Income disclosure not an ‘amnesty scheme’: Jaitley

Our Bureau Updated - February 01, 2018 at 10:18 PM.

bl25_ndpsi_FM_G+BL25_05_JAITLEY.jpg.jpg

“I am maintaining the credibility of the process by giving lower tax rates…,” Finance Minister Arun Jaitley says, countering criticism that his Budget does not lay out any roadmap for corporate tax reduction, a promise which he had made.

In a free-wheeling conversation with a select set of journalists, Jaitley explained how he proposes to get an additional ₹20,000 crore through his indirect tax proposals, and the come-clean option for tax defaulters. Excerpts:

Contrary to expectations, the Budget has not announced any corporate tax rate cut…

I am maintaining the credibility of the process (corporate tax reduction) by giving lower tax rates to two categories of manufacturers and allowing the sunset clauses to exhaust. The exemption benefit will come only in 2017. For new units I have provided for lower rates at 25 per cent and companies with turnover of below ₹5 crore — basically the small and medium enterprises — a rate of 29 per cent. Next year, I will add more categories.

How will you raise ₹20,000 crore from indirect tax?

There are five-six aspects on taxation. First, is the small taxpayer with income less than ₹5 lakh, who gets two types of relief, a higher deduction of ₹3,000 and increasing the rent deduction to ₹60,000.

A lot of people talk of strengthening the purchasing power of this category in terms of exemption limits. Exemption limits are across the board — the 30 per cent tax-payer also gets the benefit. Here, we are trying to give advantage to the small taxpayer that the wealthy won’t get. This we are doing while keeping him in the tax net. Similarly, the switch to the presumptive taxation prevents harassment by tax authorities.

On indirect tax, I have altered the excise and customs to protect Make in India. I have made three categories pay higher tax — products that are sensitive for health, for environment, and the super rich. Three per cent means a 0.6 per cent difference on their tax… The largest component of this is coal cess from which about ₹ 6,000 crore will come in, the rest is small. Service tax also has to eventually converge to GST for which we have to raise it to 16 per cent.

Is the income-disclosure scheme an amnesty?

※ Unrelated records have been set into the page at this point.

DFT results

When a neutral I monovacancy (VI) in LiNi2IO6 (space group R3, rhombohedral) (40 atoms/cell) is calculated with r²SCAN (remark: doubtful: the run may have ended in a false, metastable or unconverged electronic or spin state), the total spin magnetic moment of the cell is 3 μB. We ran LDA on a neutral Na interstitial (Na_{i}) in Na2ZrF6 (sodium hexafluorozirconate) (space group P-31m, trigonal) (27 atoms/cell) and found that its total spin magnetic moment of the cell is 0.988 μB and its maximum local spin moment is 0.241 μB. We ran r²SCAN on N on the O site (NO) (site 4 of 6) in In2CrMnO6 (space group P1, triclinic) (1 of 18 replaced) and found that its total spin magnetic moment of the cell is 20 μB and its maximum local spin moment is 3.491 μB. We ran r²SCAN on Sn substituting for Nb in palmierite-type Ba3Nb2O8 (space group R-3m) (1 in 4) and found that its total spin magnetic moment of the cell is 1 μB and its maximum local spin moment is 0.281 μB. When Cr substituting for Ru in LaRuSbO6 (space group P312) (1 in 6) is calculated with r²SCAN+rVV10, the total spin magnetic moment of the cell is 14 μB and the maximum local spin moment is 2.562 μB. When F substituting for O (3-fold site) in orthorhombic CuGeO3 (space group Pmma) (1 in 18) is calculated with rVV10 (remark: not the ground state), the total spin magnetic moment of the cell is 5 μB and the maximum local spin moment is 0.622 μB. We ran LDA on Fe on the Cd site (FeCd) in α-cadmium diphosphide (1 of 8 replaced) and found that its total spin magnetic moment of the cell is 4 μB and its maximum local spin moment is 2.959 μB. We ran EV93 on Mo on the Mg site (MoMg) in ilmenite-type magnesium metagermanate (1 of 8 replaced) and found that its total spin magnetic moment of the cell is 2.074 μB and its maximum local spin moment is 1.851 μB. When N substituting for O (site 1 of 3) in PbSnO3 (space group C2/c) (1 in 24) is calculated with GGA-PBEsol, the total spin magnetic moment of the cell is 1 μB and the maximum local spin moment is 0.449 μB. When Nb on the Ge site (NbGe) in zinc metagermanate ilmenite (1 of 8 replaced) is calculated with rSCAN, the total spin magnetic moment of the cell is 0.926 μB and the maximum local spin moment is 0.740 μB. We ran r²SCAN on a neutral Rh vacancy (next to 4 Co and 8 Rh) in FeRh4Co (space group Pmmm) (48-atom cell) (remark: doubtful) and found that its total spin magnetic moment of the cell is 5.454 μB. When a neutral I monovacancy (VI) (site 3 of 3) in Y2I3 (space group C2/m, monoclinic) (30 atoms/cell) is calculated with MS0, the total spin magnetic moment of the cell is 1 μB and the maximum local spin moment is 0.183 μB.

{"compound": "nickel(II) tungstate", "space_group": "P2/c", "method": "LAK", "theoretical electronic band gap [eV]": 1.98, "measured": "optical gap 3.0 eV (from a Tauc plot that assumes an indirect gap, at room temperature, by optical absorption, on a platelet of compacted powder)"}
{"compound": "LiSr₂CuO₄", "space_group": "P4/mmm", "method": "GGA-PBEsol", "remark": "doubtful", "theoretical electronic band gap [eV]": 0.30}
{"compound": "Ba₄SnBr₁₀", "space_group": "I4/m", "method": "HSE", "theoretical electronic band gap [eV]": 4.42}
{"compound": "Co₃GeO₄", "space_group": "I4̄2m", "method": "r2SCAN+rVV10", "theoretical electronic band gap [eV]": 0.00}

Pb2MoWO8 (space group I-4) (-3% uniaxial strain along [110], other dimensions held) was studied in PBEsol, where its mean distance to the nearest neighbour equals 1.912 Å, its shortest distance from Pb to its first shell of neighbours equals 2.531 Å and its longest distance from Pb to its first shell of neighbours equals 2.611 Å.

Within PBEsol, PdLa2O4 (space group I4/mmm) (same cell size and shape as La2CuO4) is found to have a mean distance to the nearest neighbour of 2.073 Å and a mean distance from the Pd site to its 4 nearest neighbours of 1.885 Å.

CdZnSeTe (space group R3m) (on the lattice of PbZnSeTe) was studied in PBEsol, where its mean distance to the nearest neighbour equals 2.788 Å and its mean distance from the Cd site to its 6 nearest neighbours equals 3.022 Å.

Within PBE, BN (space group F-43m) (uniaxially strained by +2.4% along [110], zero transverse strain) is found to have a mean distance to the nearest neighbour of 1.570 Å, a shortest distance from B to its first shell of neighbours of 1.570 Å and a longest distance from B to its first shell of neighbours of 1.595 Å.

Calculated properties

crystal & space group & case & functional & remark & result \\
\hline
HgZn2S3 & P21 & (110) surface, 7.6 Å film & LDA & doubtful: it includes the strain energy of another functional's geometry & γ_surf 0.45 J/m2 \\
Rh2Cu5 & P-1, no. 2 & neutral missing Rh atom (v_{Rh}), Cu-rich environment, 28 atoms per supercell & PET-MAD-S 1.6 (machine-learned potential) & - & ΔEf 1.30 eV \\
LiSnBr3 & Cmc21, no. 36 & 2D form, thickness 1 layer & vdW-DF2 & - & cleaving energy 0.18 J/m2 \\
Ti6Ru5Ir & Immm & (001) surface, 12.9 Å film & PBEsol & - & electron work function 4.56 eV \\
ZrIr4Sn6(001) surface & I-42m, no. 121 & d_slab = 14.4 Å & PBEsol & - & γ_surf 1.12 J/m2 \\
Zr4S5SeTe2 & Pm, no. 6 & - & r2SCAN+SOC & - & average DOS within approximately ±0.4 eV of the Fermi level 0.142 states/eV per atom \\
wolframite-type GaTaO4 & P2/c & (001) surface, 7.4 Å film & LDA & doubtful: it includes the strain energy of another functional's geometry & γ_surf 1.87 J/m2 \\
AgHg2InSe2S2 & Fmm2, no. 42 & - & SCAN & doubtful: it includes the strain energy of another functional's geometry & enthalpy of mixing ΔH_mix from the I-42m end members AgHg2InS4 and AgHg2InSe4 4.193 meV/atom \\
Ti3VC2P2 & P3m1, no. 156 & - & PBEsol & - & softest optical mode frequency at q = 0 (negative if unstable) 163.1 cm⁻¹ \\
LaAuSTe & Pbcm, no. 57 & As substitutional on S (As_{S}), 1/8 substitution & HSE06 & - & computed largest Eg near the Fermi energy 0.994 eV; computed occupied-unoccupied gap 0.000 eV \\
MoSi & P4/nmm, no. 129 & neutral H at an interstitial site (H_{i}), Mo-rich environment, 32 atoms per supercell & PBEsol & - & ΔEf 0.23 eV \\
cubic RbCdF3 & Pm-3m & In substituting for Cd, 1 in 7 & HSE06 & - & computed largest Eg near the Fermi energy 4.836 eV; computed occupied-unoccupied gap 0.000 eV \\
Simulation summary

Cu (Fm-3m, No. 225), C_i–P_Cu defect pair, 108-site supercell, pair separation 4.04 Å, 1 common host neighbor, C coordinated by 6 Cu | r²SCAN | change in the relaxation volume on pairing 0.0 Å³ | largest displacement of a host atom 0.14 Å | Bader charge of C -0.94 e | shortest C-Cu distance 1.90 Å | Bader charge of P -0.57 e | shortest P-Cu distance 2.45 Å
Al (Fm-3m, No. 225), substitutional-interstitial Ti-B pair (Ti on the Al site), 3.18 Å pair in a 108-site cell, 3 host atoms common to both first shells, B–Al coordination number 6 | r²SCAN | change in the relaxation volume on pairing -0.7 Å³ | largest displacement of a host atom 0.23 Å | Bader charge of Ti 0.94 e | shortest Ti-Al distance 2.82 Å | displacement of Ti off the lattice site 0.07 Å | Bader charge of B -3.57 e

Computed values

| compound | symmetry | method | remark | result | experimental value |
|---|---|---|---|---|---|
| AuCs₂H₂ | R-3m | r2SCAN+rVV10 | the magnetic order is undecided | maximum local moment m_max 0.02 μB; saturation magnetic polarisation Js 0.04 T; unsigned degree of spin polarisation at EF 36 % | - |
| Ni₉Fe₃Mg₂P₇ | P2₁/m | r2SCAN | - | maximum local moment m_max 2.60 μB; saturation magnetic polarisation Js 0.00 T; unsigned degree of spin polarisation at EF 0.00 %; lowest energy among non-FM spin configurations, referenced to FM -52 meV per magnetic atom | - |
| W₅PuLa₁₂O₃₆ | P-1 | r2SCAN | - | maximum local moment m_max 1.97 μB; saturation magnetic polarisation Js 0.03 T | - |
| CoZnS₂ | I-42d | r2SCAN | - | maximum local moment m_max 2.26 μB; saturation magnetic polarisation Js 0.00 T; lowest energy among non-FM spin configurations, referenced to FM -113 meV per magnetic atom | - |
| TaSeS | Pnma | r2SCAN+rVV10 | - | maximum local moment m_max 0.33 μB; saturation magnetic polarisation Js 0.00 T; lowest energy among non-FM spin configurations, referenced to FM -26 meV per magnetic atom | - |
| Zr₁₄N₁₉ | C2/m | r2SCAN | the magnetic order is undecided | maximum local moment m_max 0.15 μB; saturation magnetic polarisation Js 0.01 T; unsigned degree of spin polarisation at EF 37 %; lowest energy among non-FM spin configurations, referenced to FM 0.0 meV per magnetic atom | - |
| NiPd | Fd-3m | r2SCAN | - | maximum local moment m_max 0.92 μB; saturation magnetic polarisation Js 0.46 T; unsigned degree of spin polarisation at EF 71 %; lowest energy among non-FM spin configurations, referenced to FM 69 meV per magnetic atom | - |
| FeMg₅SiO₈ | Immm | HSE06 | - | maximum local moment m_max 3.46 μB; saturation magnetic polarisation Js 0.00 T; lowest energy among non-FM spin configurations, referenced to FM -4 meV per magnetic atom | - |
| CoMn2O6 | P-31m | r2SCAN+U+rVV10 | - | maximum local moment m_max 2.68 μB; saturation magnetic polarisation Js 0.88 T; lowest energy among non-FM spin configurations, referenced to FM 1 meV per magnetic atom | - |
| CuAl3O6 | R3 | r2SCAN+U | - | maximum local moment m_max 1.00 μB; saturation magnetic polarisation Js 0.27 T; lowest energy among non-FM spin configurations, referenced to FM 4 meV per magnetic atom | - |
| Hf2N3H2 | P63/mmc | r2SCAN+D4 | the magnetic order is undecided | maximum local moment m_max 0.09 μB; saturation magnetic polarisation Js 0.09 T; unsigned degree of spin polarisation at EF 1 % | - |
| BeCo₂Fe | Fm-3m | r2SCAN | - | maximum local moment m_max 2.74 μB; saturation magnetic polarisation Js 1.48 T; unsigned degree of spin polarisation at EF 44 %; lowest energy among non-FM spin configurations, referenced to FM 120 meV per magnetic atom | - |
| AlTi2VO6 | R3 | r2SCAN | the magnetic order is undecided | maximum local moment m_max 1.91 μB | - |
| Al₂Os₂FeTi | P-3m1 | r2SCAN | - | maximum local moment m_max 2.22 μB; saturation magnetic polarisation Js 0.00 T; unsigned degree of spin polarisation at EF 0.00 %; lowest energy among non-FM spin configurations, referenced to FM -5 meV per magnetic atom | - |
| Bi3Sb2Br2 | R-3m | r2SCAN+D4 | the magnetic order is undecided | maximum local moment m_max 0.08 μB; saturation magnetic polarisation Js 0.02 T; unsigned degree of spin polarisation at EF 23 %; lowest energy among non-FM spin configurations, referenced to FM 1 meV per magnetic atom | - |
| TcHg₆Ag₁₄Si₇O₂₈ | C2 | r2SCAN | the magnetic order is undecided | maximum local moment m_max 2.09 μB; saturation magnetic polarisation Js 0.06 T; unsigned degree of spin polarisation at EF 5 %; lowest energy among non-FM spin configurations, referenced to FM -1 meV per magnetic atom | - |
| GdCa₇OF₁₅ | P-6m2 | r2SCAN | the magnetic order is undecided | maximum local moment m_max 6.67 μB | - |
| Ca₆Zr₇TcB₁₄O₄₂ | R-3 | r2SCAN | the magnetic order is undecided | maximum local moment m_max 1.26 μB; saturation magnetic polarisation Js 0.04 T; lowest energy among non-FM spin configurations, referenced to FM 0.0 meV per magnetic atom | - |
| TcMo₄As₄ | I4/m | r2SCAN+rVV10 | - | maximum local moment m_max 0.74 μB; saturation magnetic polarisation Js 0.00 T; unsigned degree of spin polarisation at EF 0.00 %; lowest energy among non-FM spin configurations, referenced to FM -35 meV per magnetic atom | - |
| Cu3O2(BO3) | P21/c | r2SCAN+U+rVV10 | - | maximum local moment m_max 0.67 μB; saturation magnetic polarisation Js 0.00 T; lowest energy among non-FM spin configurations, referenced to FM -9 meV per magnetic atom | - |
| Fe3C | P6322 | r2SCAN | - | maximum local moment m_max 2.32 μB; saturation magnetic polarisation Js 2.00 T; unsigned degree of spin polarisation at EF 45 %; lowest energy among non-FM spin configurations, referenced to FM 25 meV per magnetic atom | Fe3C (Pnma): saturation magnetisation = 1.5 T |
| Ta2V4O13 | C2/m | r2SCAN | - | maximum local moment m_max 0.77 μB; saturation magnetic polarisation Js 0.20 T; lowest energy among non-FM spin configurations, referenced to FM 2 meV per magnetic atom | - |
| Mn₇Ge₃O₂₀ | Cm | r2SCAN | the magnetic order is undecided | maximum local moment m_max 2.54 μB; saturation magnetic polarisation Js 0.10 T; lowest energy among non-FM spin configurations, referenced to FM -18 meV per magnetic atom | - |
| Sc₁₆Ge₁₁Te | P-4 | r2SCAN | the magnetic order is undecided | maximum local moment m_max 0.13 μB; saturation magnetic polarisation Js 0.04 T; unsigned degree of spin polarisation at EF 65 %; lowest energy among non-FM spin configurations, referenced to FM 3 meV per magnetic atom | - |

Computed values

Calculations on BeCdSnSiP4 (space group I-4, no. 82) with HSE06 hybrid DFT (remark: doubtful: it includes the strain energy of another functional's geometry) yield an excess enthalpy over a mechanical mixture of I-4 BeCdSn2P4 and I-4 BeCdSi2P4 of 31.34 meV/atom.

This is not… and it is different from the Voluntary Disclosure of Income Scheme of 1997 where only 30 per cent tax had to be paid and there was no penalty. Also, people could declare 10-year-old valuations and so it discriminated against the honest tax payer. It is income which has escaped assessment. It will require one to pay 30 per cent plus 15 per cent of penalty and surcharge. So, it is virtually 45 per cent penalty. It is no longer an amnesty. Second, it will be on current value. So both flaws of the 1997 declaration have been plugged.

Also, I have given an option to settle the first appeal in both direct and indirect taxes by paying the principal and interest without penalty. But, I have not factored all these four schemes for my tax collection. Whatever comes will ease fiscal deficit target.

With the ₹1.5-lakh ceiling on employers’ contributions to the Employees’ Provident Fund, haven’t you increased the tax liability on the middle class?

The government has to spend more but the fiscal deficit target has to be met. In a ₹ 20 lakh crore Budget, ₹ 20,000 crore additional has been raised by taxing health, environment and the super rich. EPF, the provisions will start from April 1, 2016. People who save ₹ 1.5 lakh annually are in the 30 per cent tax bracket. That is also the point that was made in the Economic Survey on how much subsidy we give to this class.

How much have you provisioned for the implementation of the Seventh Pay Commission report...

I can’t quantify it. But we have factored it in terms of percentage of what employees are currently getting in salaries and pensions. The final recommendation based from the committee of secretaries still has to go the Cabinet. OROP has already been notified.